CGT discount reduction would stifle housing supply, lobbyists argue
TaxHousing industry associations have warned that reducing the CGT discount and restricting negative gearing could disincentivise new supply and tighten the rental market.
In a joint statement, Australia’s building lobbies have cautioned the government against paring back the capital gains tax (CGT) discount, warning that higher taxes on housing would hamper supply.
The Housing Industry Association (HIA), Master Builders Australia, Property Council of Australia and Real Estate Institute of Australia (REIA) argued that private rental investment was part of the solution to the housing prices, not the problem.
“At a time when interest rates are rising, a war is waging and the country is in a housing crisis, now is the time to introduce policies that turbo charge new housing supply,” the statement read.
“Builders, renters and home owners cannot afford policies developed in a silo that would stall or reduce the number of new homes being built.”
The housing lobbies argued that reducing the CGT discount or negative gearing would reduce rental property investment, leading to a supply contraction that would put upward pressure on rents.
Modelling by Qaive and Tulipwood Economics, commissioned by the housing industry bodies, found that removing negative gearing and the CGT discount would raise the “user cost” for property investors and lead to higher market rents.
It concluded that halving the CGT discount to 25 per cent and restricting negative gearing to a single property would lead to a fall in GDP over $3 billion, and housing starts of almost 46,000.
Instead of paring back the CGT discount, the housing lobbies said the government must continue to focus on supply-side measures, adding they were “firmly committed” to the National Housing Accord target of building 1.2 million new homes over 5 years.

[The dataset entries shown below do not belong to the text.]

Q: What does r²SCAN give for monoclinic Ag2In in C2/c, no. 15?
A: The calculated band gap is 0.00 eV.

Q: What does r²SCAN give for tetragonal ordered ZnTe0.5Se0.5 in P-4m2, no. 115?
A: The κ_L along a at room temperature (BTE, r2SCAN) is 12.91 W/m·K, the lattice thermal cond. κ_latt ∥ b (T = 300 K, r2SCAN, Boltzmann eq.) is 12.91 W/m·K, the lattice thermal conductivity along the c axis at room temperature (BTE, r2SCAN) is 11.79 W/m·K, the cutoff MFP giving half of the total lattice thermal conductivity at room temperature by the BTE with the r2SCAN meta-GGA is 124.2 nm, the isotopically pure average lattice thermal conductivity at room temperature (r2SCAN, BTE) is 13.05 W/m·K and the r2SCAN BTE 4ph share of heat-carrying phonon scattering at room temperature is 16.5 %.

Q: What does linear response in r2SCAN give for ScTi2N2 in C2/m (spin-orbit: if heavy)?
A: The electron-phonon coupling constant λ is 0.41.

Q: What does Boltzmann equation in r2SCAN+U, with Li's mass set to 2 give for monoclinic CrLi4O6Sb in C2, no. 5 (temperature: 300, mass of: Li, mass: 2.0) (remark: without scattering by spins)?
A: The average lattice thermal conductivity at room temperature (BTE, r2SCAN+U) with the atomic mass of one element changed is 6.87 W/m·K, the largest eigenvalue of the κ_l tensor at room temperature (Peierls–Boltzmann equation, r2SCAN+U, mass of one species rescaled) is 8.08 W/m·K, the lattice thermal conductivity along the least conductive direction at room temperature (BTE, r2SCAN+U, atomic mass of one element modified) is 4.51 W/m·K, the lattice thermal conductivity anisotropy ratio κ_max/κ_min at room temperature (BTE, r2SCAN+U, one element's mass changed) is 1.79, the r2SCAN+U BTE mean phonon thermal conductivity κ_ph at room temperature with no isotope disorder and the mass of one element substituted is 6.89 W/m·K and the a-axis phonon thermal conductivity κ_ph at room temperature (Boltzmann transport, r2SCAN with Hubbard U, one element's mass artificially changed) is 8.05 W/m·K.

Task: estimate the HSE06 result for cubic O8PbSr6 in Fm-3m, no. 225.
Answer: calculated band gap 3.02 eV

Q: What does r2SCAN+rVV10 give for MgIn2S4 in P4122 (temperature: 300, grain: 50)?
A: The lattice thermal conductivity along the most conductive direction at room temperature (BTE, r2SCAN) is 6.19 W/m·K, the isotopically pure average lattice thermal conductivity at room temperature (r2SCAN, BTE) is 5.66 W/m·K, the r2SCAN BTE 4ph share of heat-carrying phonon scattering at room temperature is 6.2 %, the cutoff MFP giving half of the total lattice thermal conductivity at room temperature by the BTE with the r2SCAN meta-GGA is 209.2 nm, the κ_L along a at room temperature (BTE, r2SCAN) is 5.38 W/m·K and the lattice thermal cond. κ_latt ∥ b (T = 300 K, r2SCAN, Boltzmann eq.) is 5.38 W/m·K.

Q: What does r2SCAN+rVV10 give for ZrSi2-type Ge2Hf?
A: The net magnetic moment μ is 0.00 Bohr magnetons per atom.

Q: What does HSE06 give for wadeite-type HfK2O9Si3?
A: The high-frequency relative permittivity is 2.58, the frequency of the lowest Γ-point optical mode is 73 1/cm and the frequency of the highest optical mode at the Γ point (LO–TO splitting included) is 1168 1/cm.

Q: What does r²SCAN give for tetragonal AlCuPt2 in P4/mmm, no. 123?
A: The formation energy from the elements is -0.75 eV atom⁻¹.

Q: What does r2SCAN+rVV10 give for monoclinic Se4SnTl4 in P21/c, no. 14?
A: The volume per atom is 30.6 Å3/atom.

Q: What does r²SCAN give for monoclinic AsCdPSi in Cc, no. 9?
A: The formation energy from the elements is -0.24 eV atom⁻¹.

Q: What does Boltzmann equation in r2SCAN+rVV10 give for zinc-blende TeZn?
A: The off-diagonal share of the lattice thermal conductivity at room temperature from r2SCAN Boltzmann transport is 0.71 %, the max-to-min anisotropy ratio of the phonon thermal conductivity at room temperature from r²SCAN BTE calculations is 1.00, the κ_lat along the lowest-conductivity axis (T = 300 K, BTE, r²SCAN) is 20.51 W/m·K, the mean ratio of phonon line width to phonon frequency at room temperature (DFT-BTE, r2SCAN) is 1.07 %, the mean κ_lat at room temperature obtained by solving the phonon Boltzmann equation with r2SCAN force constants is 20.51 W/m·K and the r²SCAN+rVV10 κ_l,avg at room temperature and grain size d = 20 nm is 3.12 W/m·K.
Measurements on it find a thermal conductivity of 0.18 W/(cm K) (cubic, 300 K).

Q: What does r2SCAN+U give for clinopyroxene CaGe2NiO6?
A: The calculated direct band gap is 3.31 eV.

Q: What does r²SCAN give for the tetragonal AgMn2Zn9(001) surface in P4/mmm, no. 123?
A: The surface energy σ is 1.07 J/m^2.

Q: What does r²SCAN give for the (11-1) surface of ZrVO4 in P2/c?
A: The surface energy σ is 0.99 J/m^2.

Task: estimate the r2SCAN+rVV10 result for the (010) surface of Tl2Cu3GaSe4 in C222.
Answer: ionization potential (IP) 3.62 eV

Q: What does r2SCAN+U give for trigonal MnO6PdTe in P-31c, no. 163?
A: The max. atomic moment is 4.26 μB, the saturation magnetisation μ_0M_s is 0.00 T and the energy change from FM to the most stable non-FM ordering is -11 meV per magnetic atom.

Q: What does r2SCAN+rVV10 give for cubic O4Sc2Zn in Fd-3m, no. 227?
A: The volume per atom is 11.8 Å3/atom.

Q: What does r²SCAN give for LiN in Immm?
A: The cutoff MFP giving half of the total lattice thermal conductivity at room temperature by the BTE with the r2SCAN meta-GGA is 19.7 nm and the r2SCAN BTE 4ph share of heat-carrying phonon scattering at room temperature is 8.1 %.

Task: estimate the r²SCAN result for orthorhombic B2CeOs2Rh in Cmmm, no. 65 (remark: the magnetic order is undecided).
Answer: max. atomic moment 0.46 μB, saturation magnetisation μ_0M_s 0.06 T, Fermi-level spin polarization magnitude 50 % and energy change from FM to the most stable non-FM ordering 6 meV per magnetic atom

Task: estimate the r²SCAN result for the (102) surface of V2SiO5 in I41/amd (remark: may be polar).
Answer: surface energy σ 1.66 J/m^2

Task: estimate the r2SCAN+rVV10 result for cubic ordered Mg0.25Zn0.75S in P-43m, no. 215.
Answer: G 30 GPa and Young's modulus E 79 GPa

Q: What does r²SCAN give for hexagonal Al2CaP2 in P63/mmc, no. 194?
A: The formation energy from the elements is -0.89 eV atom⁻¹.

Task: estimate the r²SCAN result for the tetragonal CaGaIr2Si(101) surface in P4/nmm, no. 129.
Answer: surface energy σ 1.55 J/m^2

Q: What does r²SCAN give for the monoclinic Au2BaSr2(102) surface in P21/m, no. 11?
A: The work function Φ is 2.60 eV.

Task: estimate the TASK result for LiCuGa2S4 in I-4.
Answer: calculated E_g,dir^TASK − E_g,fund^TASK 0.00 eV

Task: estimate the r2SCAN+U result for orthorhombic CeFO4V in Pnma, no. 62.
Answer: volume per atom 14.9 Å3/atom

Q: What does the bands' velocities (r2SCAN, with PBEsol's spin-orbit correction) give for tetragonal La2Te in I4/mmm, no. 139?
A: The r2SCAN plasma energy including any spin-orbit correction is 3.40 eV.

Q: What does r2SCAN+rVV10 give for TaBe2 in Fd-3m?
A: The G is 136 GPa and the Young's modulus E is 323 GPa.

Task: estimate the r²SCAN result for monoclinic BiLuO6Sr2 in P21/c, no. 14.
Answer: bulk modulus B 135 GPa

Task: estimate the r²SCAN result for orthorhombic AlBO4Sr in Cccm, no. 66.
Answer: formation energy from the elements -3.13 eV atom⁻¹

Task: estimate the r²SCAN result for Hf3ZrN4 in Pm-3m.
Answer: r2SCAN resistivity of a square wire of width 8 nm at room temperature 21.4 μΩ·cm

“The National Housing Accord is a rare opportunity to address the housing crisis. This year’s federal budget can either boost supply or set it backwards,” the industry bodies said.
Last Tuesday, the Select Committee on the Operation of the Capital Gains Tax Discount released its final report, after being tasked with analysing the impact of the CGT discount on Australia’s housing market.
The committee found that the CGT discount had the capacity to distort decision making and incentivise tax planning, may distort the allocation of investment across the economy and had “skewed the ownership of housing away from owner-occupiers and towards investors.”
It also found that the benefits of the CGT discount were unequally distributed, with negative implications for income, wealth and intergenerational equality.
In its commissioned modelling, Qaive and Tulipwood focused on the CGT discount’s impact on rental availability, which they argued was strongly linked to investor interest in the sector.
“Not every renter is in a position to become an owner at any given moment, and the unintended consequences of well-meaning policies to grow the ownership pool by shrinking the rental pool are likely to fall disproportionately on the shoulders of the most vulnerable,” the report noted.